Perimeter of Rectangle
Perimeter of Rectangle could be considered as one of the important formulae of the rectangle. It is the total distance covered by the rectangle around its outside. In Maths, you will come across many geometric shapes and sizes, which have an area, perimeter and even volume (for 3-d figures). You will also learn the formulas for all those parameters. Some of the examples of different shapes are circle, square, polygon, quadrilateral, etc. In this article, you will study the key feature of the rectangle, i.e. perimeter.
Perimeter basically gives the length of the figure. Suppose for a square, which has all its sides as equal, the perimeter of the square will be four times its sides. In the case of a circle, the perimeter is termed as circumference, which is calculated based on its radius. Before we find out the perimeter of a given rectangle, let us learn first, what a rectangle is.
A rectangle is a quadrilateral that has two pairs of parallel sides equal and all the four angles at the vertices are right angles.
What is Perimeter of Rectangle?
The perimeter of a rectangle is the total distance covered by its boundaries or the sides. Since there are four sides of a rectangle, thus, the perimeter of the rectangle will be the sum of all four sides. Since the perimeter is a linear measure, therefore, the unit of the perimeter of rectangle will be in meters, centimeters, inches, feet, etc.

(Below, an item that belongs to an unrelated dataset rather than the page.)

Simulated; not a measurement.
{"formula": "Mg2TiO2(BO3)", "space_group": "Pbam", "property": "electric field gradients and quadrupole couplings", "method": {"name": "r²SCAN+U (U = 1.4 eV on Ti)", "program": "dft", "known_error": "In our tests on 74 crystals, none a known magnet or with a U, 83 quadrupole couplings lay typically 10% from the measured ones, but small ones can be far off, and in four salts with nearly degenerate d orbitals Fe's Mössbauer splittings were mostly 1.6 to 3 times too large."}, "notes": ["The gradients are for atoms at rest. Vzz is the tensor's principal value of largest size. A coupling is the size of eQVzz/h, for the isotope's tabulated quadrupole moment Q (Stone, IAEA, INDC(NDS)-0833, 2021). A site's number counts its element's sites in the structure's order.", "The gradients are those of the magnetic state, whose order, uneven filling of the orbitals or slight distortion can give a site a gradient or an asymmetry that the structure's symmetry forbids. Where it makes a site's atoms differ, the largest is given. An NQR line leaves out the hyperfine field of that order, which would split it.", "The remaining notes are on the crystal's structure and ground state.", "r²SCAN+U can choose the wrong magnetic order, or give one to a crystal that really has none.", "A U can give moments to a compound with one d electron that really has none, as it does the metal SrVO₃, and VO₂, whose ions really pair."], "caution": "Some of these results are doubtful; see the notes after them.", "structure": {"cell": {"a": 9.278, "b": 12.378, "c": 3.057}, "sites": [["Mg", "2a", 0, 0, 0], ["Mg", "2d", 0, 0.5, 0.5], ["Mg", "4g", 0.0058, 0.2816, 0], ["Ti", "4h", 0.2407, 0.1153, 0.5], ["B", "4h", 0.223, 0.8605, 0.5], ["O", "4g", 0.1098, 0.1422, 0], ["O", "4g", 0.1142, 0.5784, 0], ["O", "4h", 0.1287, 0.3582, 0.5], ["O", "4h", 0.1463, 0.9568, 0.5], ["O", "4h", 0.1459, 0.7644, 0.5]], "relaxed_in": "r²SCAN+U (U = 1.4 eV on Ti)", "starting_structure": "a calculated one from the Materials Project"}, "values": {"sites": {"Mg1": {"Vzz_1e21_V_per_m2": -1.5, "asymmetry": 0.12, "isotope": "25Mg", "quadrupole_coupling_size_MHz": 7.21, "highest_NQR_line_MHz": 2.16}, "Mg2": {"Vzz_1e21_V_per_m2": 0.62, "asymmetry": 0.99, "isotope": "25Mg", "quadrupole_coupling_size_MHz": 2.97, "highest_NQR_line_MHz": 0.788}, "Mg3": {"Vzz_1e21_V_per_m2": -2.1, "asymmetry": 0.05, "isotope": "25Mg", "quadrupole_coupling_size_MHz": 10.1, "highest_NQR_line_MHz": 3.03}, "Ti": {"Vzz_1e21_V_per_m2": -4.68, "asymmetry": 0.91, "isotope": "49Ti", "quadrupole_coupling_size_MHz": 28.0, "highest_NQR_line_MHz": 5.46}, "B": {"Vzz_1e21_V_per_m2": 2.79, "asymmetry": 0.08, "Vzz_axis": "along c", "isotope": "11B", "quadrupole_coupling_size_MHz": 2.74, "highest_NQR_line_MHz": 1.37}, "O1": {"Vzz_1e21_V_per_m2": -0.67, "asymmetry": 0.57, "isotope": "17O", "quadrupole_coupling_size_MHz": 0.414, "highest_NQR_line_MHz": 0.117}, "O2": {"Vzz_1e21_V_per_m2": 3.01, "asymmetry": 0.88, "isotope": "17O", "quadrupole_coupling_size_MHz": 1.86, "highest_NQR_line_MHz": 0.503}, "O3": {"Vzz_1e21_V_per_m2": 6.07, "asymmetry": 0.91, "isotope": "17O", "quadrupole_coupling_size_MHz": 3.76, "highest_NQR_line_MHz": 1.01}, "O4": {"Vzz_1e21_V_per_m2": 6.06, "asymmetry": 0.82, "isotope": "17O", "quadrupole_coupling_size_MHz": 3.75, "highest_NQR_line_MHz": 1.02}, "O5": {"Vzz_1e21_V_per_m2": 5.51, "asymmetry": 0.81, "isotope": "17O", "quadrupole_coupling_size_MHz": 3.41, "highest_NQR_line_MHz": 0.931}}}, "ground_state": {"method": "r²SCAN+U", "program": "dft", "energy_above_hull_meV_per_atom": 0, "magnetic_order": "antiferromagnetic"}, "notes_on_the_results": {"notes": ["By Löwdin's projections, B's p orbital along the axis of Vzz holds 0.53 electrons, and the two across it 0.64 each on average. These counts move charge from anions to cations, so they compare only between sites with like neighbours, and to about 0.03 electron. In our tests an imbalance of under 0.2 electron followed the gradient poorly.", "Where the asymmetry is near 1, Vzz's sign and axis say little.", "The remaining notes are on the crystal's structure and ground state.", "The electrons with a U may settle in several states, and this is the lowest that a search found in this cell."]}, "run_times": {"this_property": ["r²SCAN+U single point with electric field gradients (72 atoms, 60 k-points, spin-polarised): 96 s on 16 vCPUs (AMD EPYC).", "r²SCAN+U single point (72 atoms, 60 k-points, spin-polarised): 2.6 min on 16 vCPUs (AMD EPYC).", "Together these used 67 vCPU-minutes."]}}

Perimeter of a Rectangle Formula
The perimeter of a rectangle is defined as the sum of all the sides of a rectangle. For any polygon, the perimeter formulas are the total distance around its sides. In case of a rectangle, the opposite sides of a rectangle are equal and so, the perimeter will be twice the width of the rectangle plus twice the length of the rectangle and it is denoted by the alphabet “p”. Let us derive the formula for its perimeter and area.
Suppose a rectangle has length and width as b and a, respectively.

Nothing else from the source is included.